Scrublands is a quintessential Australian novel. I loved this book.
This review by Sue Turnball in the Sydney Morning Herald says all that needs to be said about the novel.
“Scrublands is the epic novel about rural life in Australia that we need right now. In its concern with crime beyond the suburban fringe, it sits right up there with the late Peter Temple’s Broken Shore, Garry Disher’s Bitterwash Road and Jane Harper’s The Dry, even as it extends their focus and reach.
What former journalist and foreign correspondent Chris Hammer has given us is nothing more nor less than the ethnography of a dying town where the op-shop with its window full of dead men’s shoes is only open Tuesday and Thursday, the hotel has closed down for lack of business, and the only place to stay is the Black Dog Motel, “no pets allowed”.

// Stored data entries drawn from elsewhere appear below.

* wurtzite GaN with Be on 8.33% of the cation sites and Ti on 8.33% of the cation sites, stress-free, one quasi-random Ga40Be4Ti4N48 cell: hybrid DFT (HSE06) (remark: not checked against measurements) a-axis lattice constant 3.168 Å, lattice constant c 5.124 Å
* H-terminated Si(100)-(2×1), one H per surface dimer atom, MoCl5 adsorbed on a full inhibitor layer of butylphosphonic acid (bound by BuPO3H2 + H* → PC4H10O3* + H2; 5.1 per nm²), less one molecule per cell,, surface cell area 1.18 nm²: optB88-vdW//r2SCAN+rVV10 (remark: not checked against measurements) energy change on adsorption of the intact molecule (negative if bound) -0.88 eV
* cyclo[CH2CH2CH2CH2CH2CH2] adsorbed on Al-terminated RuAl(100): detailed balance with unit sticking on rev-vdW-DF2 (remark: this method missed its lab check on binding energies) log10 of the rate constant for desorption in s⁻¹ at 200 °C 10.8, log10 of the rate constant for desorption in s⁻¹ at 300 °C 11.5, log10 of the rate constant for desorption in s⁻¹ at 400 °C 11.9
* Si substituting for Ti at the (113) twin boundary in C54 TiSi2, one antisite atom per 0.72 nm², with a the shortest axis and c the longest: DFT (PBEsol) (remark: not checked against measurements; the fracture surfaces are metastable) Rice-Wang Δ(2γ_int) per antisite atom, negative if embrittling, for the as-cleaved site of the antisite atom -0.50 eV
* the gas-phase ligand exchange TaCl5 + Si2H6 → TaHCl4 + SiH3SiH2Cl: ωB97X-D3(BJ) d(Ta–H) of the new bond in the first product 1.73 Å, Mayer bond order of the new Ta-H bond in the first product 0.96, Hirshfeld charge of Ta in the first product 0.58 e, distance between the newly bonded Si and Cl atoms in the second product 2.06 Å, second-product Mayer bond order for the newly created Si–Cl bond 1.11, Hirshfeld charge q(Si) at the reaction site of product 2 0.25 e
* removal of one fluorine atom from an isolated SiF(NH2) molecule to leave Si(NH2): B2GP-PLYP-D3(BJ)//ωB97X-D3(BJ) (remark: not checked against measurements) 0 K bond dissociation energy 6.27 eV
* Ge, S_{Ge}, charge state +1, 1 unpaired electron, free-carrier scattering neglected: r2SCAN + T-matrix and Boltzmann transport (remark: this method missed its lab check on dopants that give free carriers; leaves out scattering by the defect's spin or reorientation; sensitive to a small gap between the defect's levels) threshold defect concentration (10% decrease in lattice thermal conductivity κ_lat, 300 K) 6.7e+18 cm⁻³, threshold defect concentration (50% decrease in lattice thermal conductivity κ_lat, 300 K) 1.1e+20 cm⁻³
* perovskite-type KNbO3, (001) layer biaxially strained by -3%, P4mm space group, pseudocubic a axis no longer than b: r2SCAN+rVV10 (remark: not checked against measurements) a-axis lattice constant 3.887 Å, length of lattice vector b 3.887 Å, lattice parameter c 4.190 Å, unit-cell volume per formula unit (V/Z) 63.30 Å^3, mean angle subtended at a shared anion by adjacent octahedral cations 170.3 degrees
* gaseous As(NCO)3, name: tris(isocyanato)arsine: r2SCAN-D4//ωB97X-D3(BJ) (remark: not checked against measurements) vertical ionization potential 10.14 eV, adiabatic ionization energy 9.67 eV, adiabatic electron affinity (AEA) 1.72 eV, vertical detachment energy of the anion 3.62 eV
* amorphous In-Ga mixed oxide with a molar In-to-Ga ratio of 1:1, O atom (bonded to 2 In and 2 Ga at 1.93 to 2.25 Å), quenched structure 1, no defects: r2SCAN with semicore states (remark: such values missed their lab check; a learned potential made the glass) C_Q(¹⁷O) -3.02 MHz
* the gas-phase dissociative ionization e⁻ + MoO2(NEt2) → MoO2 + NEt2⁺ (rearranged) + 2 e⁻: r2SCAN-D4//ωB97X-D3(BJ) (remark: not checked against measurements) thermodynamic threshold energy at 0 K 9.03 eV
* wurtzite Al0.75Sc0.25N doped with 8.33% Y on the cation sites, (0001) film, equibiaxial strain +2%, one SQS realization (Al32Sc12Y4N48), single polarization domain: DFT (PBEsol) (remark: not checked against measurements) piezoelectric tensor component e33 3.17 C m⁻², piezoelectric tensor component e31 -0.75 C m⁻², piezoelectric tensor component e15 -0.18 C m⁻², piezoelectric modulus e31,f of a laterally clamped film -3.19 C m⁻²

Simulation summary

AM05 run on MnCo3 in P63/mmc finished: mean density of states in a window of roughly ±0.2 eV centred on EF = 1.666 states/eV per atom, spin polarization P close to the Fermi level = 35.22 %, largest on-site spin moment = 0.576 μ_B [experiment: Co0.75Mn0.25 (alloy, Fm-3m): ordered moment = 0.6 μB (for Co, average moment)]
LAK run on NaBaAgHfS4 in P-42c finished: median optical transition energy = 6.341 eV
DFT (PBEsol) run on beta-Li3N in P63/mmc, +3% shear strain between [11-20] and [1-100] finished: me* = 0.33 m_e
MEAM (force field) run on PtCu in Pm-3m finished: energy difference ΔE with respect to the Pmmn phase = 139.7 meV/atom
r2SCAN+SOC run on Sc3Cu2Zn in P4/mmm finished: atomic volume = 17.5 Å3/atom
WC run on Ba3Ag2Bi4 in C2/m, on the lattice of Ba3Ag2Sb4 (remark: doubtful: a control may not isolate what it is meant to, or may not be quite as described) finished: mean density of states in a window of roughly ±0.2 eV centred on EF = 0.230 states/eV per atom
rev-vdW-DF2 run on C10H6As4O4 in Fmmm, (001) biaxial strain, ε = +1.2% finished: mean density of states in a window of roughly ±0.4 eV centred on EF = 0.060 states/eV per atom
r2SCAN+D3(BJ) run on W2As2Se in R-3m finished: mean density of states in a window of roughly ±0.2 eV centred on EF = 0.432 states/eV per atom
rMS-RPBEl run on PtPd2Tl in P4/mmm finished: atomic volume = 16.5 Å3/atom
r2SCANh run on Cd2Hg3Se2TeS2 in Pm, pressure: 3 GPa finished: theoretical band gap Eg = 0.55 eV
DFT (PBEsol) run on CaLaRu4Ge4 in P4/mmm finished: C33 = 168.6 GPa, C44 = 52.12 GPa, Voigt-Reuss-Hill Poisson ratio ν_VRH = 0.298, vL (polycrystal) = 4.979 km/s, polycrystalline transverse sound velocity = 2.671 km/s, elastic-constant Debye temperature TD = 338.4 K
PET-OMat-S (machine-learned potential) run on ZrVCu2Ga4 in P4mm, -3% uniaxial deformation along [100] finished: atomic volume = 15.5 Å3/atom
SevenNet-l3i5 (machine-learned potential) run on Y3TaCo8 in R3m finished: formation enthalpy = -0.16 eV/atom
DFT (r2SCAN) run on ZrW3CrN5 in R3m finished: calculated density = 12.35 g/cm^3, average nearest-neighbor distance ⟨dNN⟩ = 2.149 Å, lattice parameter along the a axis = 2.949 Å, cell length c = 40.97 Å, average distance from the W site to its 6 nearest neighbors = 2.195 Å
r2SCAN+D3(BJ) run on C16H6Cl2N4 in P21/c, pressure: 1 GPa (remark: doubtful: the cell may not be fully relaxed) finished: cell length c = 8.845 Å
DFT (PBEsol) run on LaMnNP in P4/nmm finished: frequency of the lowest Γ-point optical mode (negative values denote imaginary frequencies) = 111.6 cm^-1
vdW-DF3-opt2 run on TiWNi2Si2 in P21/m, at 5 GPa finished: mean density of states in a window of roughly ±0.4 eV centred on EF = 0.614 states/eV per atom
MS-PBEl run on Ti4FeRh in P4/mmm, -1.5% uniaxial strain along [110] finished: atomic volume = 14.7 Å3/atom
BEEF-vdW run on Cr3WTi2C6 in C2/m, -1.5% uniaxial deformation along [010] finished: mean density of states in a window of roughly ±0.4 eV centred on EF = 0.579 states/eV per atom, spin polarization P close to the Fermi level = 38.42 %, largest on-site spin moment = 1.699 μ_B, strain-induced change in total energy = 2.368 meV/atom, uniaxial stress (+ tensile, − compressive) = -4.951 GPa
mBEEF run on Ba2CoB2O6 in R-3m finished: magnetic moment = 0.27 μB/atom
r2SCAN-L run on Si5S6 in C2/m (remark: doubtful: it includes the strain energy of another functional's geometry) finished: formation enthalpy = -0.07 eV/atom
DFT (r2SCAN) run on Eu2Zn7Al in P-4m2, +2% [110] uniaxial strain, lateral dimensions fixed finished: spin polarization P close to the Fermi level = 47.05 %, largest on-site spin moment = 6.847 μ_B, strain-induced change in total energy = 2.111 meV/atom, uniaxial stress (+ tensile, − compressive) = 1.742 GPa
DFT (r2SCAN) run on MoWO6 in P4mm, -1.6% uniaxial deformation along [110] finished: atomic volume = 14.0 Å3/atom
hybrid DFT (HSE06) run on InGeP in P3m1, (0001) biaxial strain, ε = -1.5% finished: εzz (z normal to the (0001) plane) = 0.727 %
hybrid DFT (HSE06) run on LuCuCoP2 in I-4m2 finished: mean density of states in a window of roughly ±0.2 eV centred on EF = 0.198 states/eV per atom
DFT (PBEsol) run on Hf3Ta2WN6 in P3m1 finished: atomic volume = 10.8 Å3/atom
MACE-MPA-0 (machine-learned potential) run on Ta2Si3 in C2/m finished: formation enthalpy = -0.30 eV/atom
DFT (r2SCAN) run on Ge3PbC4 in Pm finished: mean density of states in a window of roughly ±0.2 eV centred on EF = 0.257 states/eV per atom
DFT-LDA run on Mg4Ge3Se5Te2 in R3m, (0001) biaxial strain, ε = -2% finished: theoretical Eg^dir = 0.989 eV
PBEsol+D3(BJ) run on Sr3Al2O6 in I4/mmm, +2.4% biaxial strain in the (100) plane, other dimensions held finished: mh* (harmonic average over directions) = 1.067 m_e
DFT (r2SCAN) run on Ti2Ru2CoCuAl2 in P-4m2, P-4m2 chemical order, 33% hetero-pairs finished: mean density of states in a window of roughly ±0.4 eV centred on EF = 0.363 states/eV per atom
DFT (PBEsol) run on HfTi4N5 in Immm finished: atomic volume = 9.8 Å3/atom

First-principles data

| Formula | Space group | Case | Functional | Remark | Result |
|---|---|---|---|---|---|
| RuPtP | - | (110)-cut slab, around 8 angstroms thick, outermost platinum swapped out for iridium | v2-sregTM | - | density of states within about 0.2 eV of the Fermi level 0.731 states/eV per atom |
| CdZn$_{2}$STe$_{2}$ | C222, orthorhombic | neutral tellurium monovacancy, 24-atom supercell | PBEsol | - | density of states within about 0.4 eV of the Fermi level 0.036 states/eV per atom |
| BaLaNi$_{2}$As$_{2}$ | P-3m1, trigonal | - | PBEsol | without LO-TO splitting | top optical phonon 242 cm-1 |
| BiK2Rb | P-6m2 | (11-20) face, 6.2 Å thin film | HISS+SOC | - | calculated smallest direct gap 0.206 eV |
| Ca$_{2}$PtAu(110) | P4/mmm, tetragonal | 7.4 Å thick | r2SCAN+SOC | - | work function 3.1 eV |
| Pt4Pd5Ge4 | I4/m | - | r²SCAN | - | energy of formation -0.4 eV/atom |
| zircon-type LuVO$_{4}$ | I4$_{1}$/amd, tetragonal | niobium substitutional on lutetium, 1 out of 6 | r²SCAN | - | lattice constant a 6.960 Å; lattice constant c 6.188 Å; mean distance from the doped site to its 8 nearest neighbours 2.187 Å; change in volume per atom -2.002 % |
| B$_{5}$N$_{4}$As | Imm2, orthorhombic | silicon substitutional on boron (next to 4 N), 1 out of 25 | r²SCAN | - | density of states within about 0.4 eV of the Fermi level 0.043 states/eV per atom |
| ZrRhAl$_{5}$ | P4/mmm, tetragonal | neutral rhodium self-interstitial, 28-atom supercell | BLYP | - | density of states within about 0.4 eV of the Fermi level 0.305 states/eV per atom |
| La3GaSi | P21/m | (100) surface, 13.7 Å film | HSE06 | - | work function 4.1 eV |
| AgBiF$_{4}$(101) | P4/mmm, tetragonal | 6.5 Å thick | PET-MAD-S 1.6 (machine-learned potential) | - | surface energy 0.3 J/m2 |
| CsPb2F5 | I4/mmm | (100) surface, 11.8 Å film | HSE06 | doubtful: the cell's symmetry or starting geometry may have kept it from a lower structure | calculated smallest direct gap 4.722 eV |
| YSb$_{4}$Te$_{7}$ | P-3m1, trigonal | manganese substitutional on antimony (6-fold site), 1 out of 12 | PBEsol+DMFT | - | largest lasting moment of a d shell in the paramagnet 4.230 μB; largest instantaneous moment of a d shell 4.285 μB |
| SrPt$_{2}$Zn$_{4}$ | P4$_{2}$/mnm, tetragonal | neutral strontium self-interstitial, 28-atom supercell | AM05 | - | density of states within about 0.4 eV of the Fermi level 0.291 states/eV per atom |
| Au$_{8}$Sn(110) | I4/mmm, tetragonal | 12.5 Å thick | PBEsol+D3(BJ)-ATM | - | surface energy 1.7 J/m2 |
| BiAlB$_{2}$O$_{6}$ | C2, monoclinic | - | PBEsol | doubtful: the cell and its end members may not have kept one structure | energy of mixing from BiB3O6 and BiAl3O6 in the C2 structure -26.31 meV/atom |
| YbAgO$_{2}$ | R-3m, rhombohedral | neutral oxygen self-interstitial, 28-atom supercell | PBEsol | - | density of states within about 0.4 eV of the Fermi level 2.936 states/eV per atom |
| Sr$_{2}$Ag$_{3}$GaAl$_{4}$ | P-4m2, tetragonal | neutral argon interstitial, 30-atom cell, chemical potentials of the pure elements | PBEsol | - | defect formation energy 4.0 eV |
| Hf$_{2}$Ti$_{2}$Se$_{7}$Te | Pm, monoclinic | - | r2SCAN+D3(BJ) | - | energy of formation -1.3 eV/atom |
| Cs$_{2}$MnF$_{2}$Cl$_{4}$ | I4/mmm, tetragonal | - | r²SCAN | - | energy of formation -2.2 eV/atom |
| ZrAg5 | P4/mmm | (110) surface, 8.3 Å film | HISS | doubtful: it includes the strain energy of another functional's geometry | surface energy 1.1 J/m2 |
| AuAgF6 | P312 | neutral F vacancy, 24-atom cell | PBEsol | - | calculated gap between filled and empty levels 0.131 eV |
| Sc$_{4}$AgZnGa$_{2}$ | R-3m, rhombohedral | neutral scandium monovacancy (8-fold site), 32-atom cell, chemical potentials of the pure elements | LDA | doubtful: it includes the strain energy of another functional's geometry | defect formation energy 2.4 eV |
| Sc$_{3}$Pd$_{2}$Ga$_{4}$ | P-6, hexagonal | - | optB88-vdW | doubtful: it includes the strain energy of another functional's geometry | energy of formation -0.8 eV/atom |
| IrWO$_{5}$ | Amm2, orthorhombic | neutral tungsten on the iridium site, 28-atom supercell | r²SCAN | - | density of states within about 0.4 eV of the Fermi level 0.312 states/eV per atom |
| ZrNiGe | P63mc | (11-20) surface, 6.1 Å film | TASK | - | density of states within about 0.2 eV of the Fermi level 0.943 states/eV per atom |
| BaCuSn | C2/m, monoclinic | - | SevenNet-0 (machine-learned potential) | doubtful: it relaxed to a cell whose proportions differ from the given one's by over 8% | bulk modulus 31 GPa |
| Sr2Fe2OSe2F2 | I4/mmm | neutral Sr vacancy, 36-atom cell | PBEsol | - | density of states within about 0.4 eV of the Fermi level 0.572 states/eV per atom; spin polarisation near the Fermi level -10.50 %; net spin moment of the cell 27.41 μB; largest spin moment on one atom 3.062 μB |
| MgRh4Zn3 | R-3m | (11-20) surface, 10.6 Å film | PET-MAD-S 1.6 (machine-learned potential) | - | surface energy 1.8 J/m2 |
| Sr$_{2}$RhZn | R3m, rhombohedral | - | MACE-MPA-0 (machine-learned potential) | - | elastic constant C44 6.70 GPa; Poisson's ratio (Hill average) 0.289; longitudinal speed of sound in a polycrystal 2.944 km/s; transverse speed of sound in a polycrystal 1.604 km/s; elastic Debye temperature 166.1 K |
| ZrAl$_{3}$ | C2/m, monoclinic | - | r²SCAN | - | lattice constant a 5.650 Å; lattice constant b 5.652 Å; lattice constant c 9.069 Å |
| C40 CrSi$_{2}$ | P6$_{2}$22, hexagonal | molybdenum substitutional on silicon, 1 out of 18 | PBEsol | - | substitution energy 2.9 eV |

This level of observational detail is hardly surprising given Hammer is the author of The River, a prize-winning non-fiction account of life in the Murray-Darling basin during the millennium drought. He’s done the background research and now woven it into a crime novel that slowly unwraps the layers of complexity that constitute the tightly woven Riversend, a fictional but completely recognisable rural town that is “circling the wagons against drought and economic decline” as the biker gang roars through.. . . . . Scrublands is a rural crime novel with remarkable breadth and depth that would also make a superb TV series.”
From the book cover:
“In Riversend, an isolated rural community afflicted by an endless drought, a young priest does the unthinkable, killing five parishioners before being taken down himself.
A year later, accompanied by his own demons from war-time reporting, journalist Martin Scarsden arrives in Riversend. His assignment is simple: describe how the townspeople are coping as the anniversary of their tragedy approaches. But as Martin meets the locals and hears their version of events, he begins to realize that the accepted wisdom—that the priest was a pedophile whose imminent exposure was the catalyst for the shooting, a theory established through an award-winning investigation by Martin’s own newspaper—may be wrong.
Just as Martin believes he’s making headway, a new development rocks the town. The bodies of two German backpackers—missing since the time of the church shootings—are discovered in a dam in the scrublands, deserted backwoods marked by forest fires. As the media flocks to the scene, Martin finds himself thrown into a whole new mystery.
What was the real reason behind the priest’s shooting spree? And how does it connect to the backpacker murders, if at all? Martin struggles to uncover the town’s dark secrets, putting his job, his mental state, and his life at risk as more and more strange happenings escalate around him.”
A real page turner. A fantastic read.
I tried to get this book from our library soon after it was published but there was an huge waiting listed so I did not bother reserving it! I will try again soon!
Looks like a great book for a Scot like me who is an Australophile! Good recommendation.
Sounds like another great book to add to my to read list. Thank you.
Thanks for the info will have to order this from the library.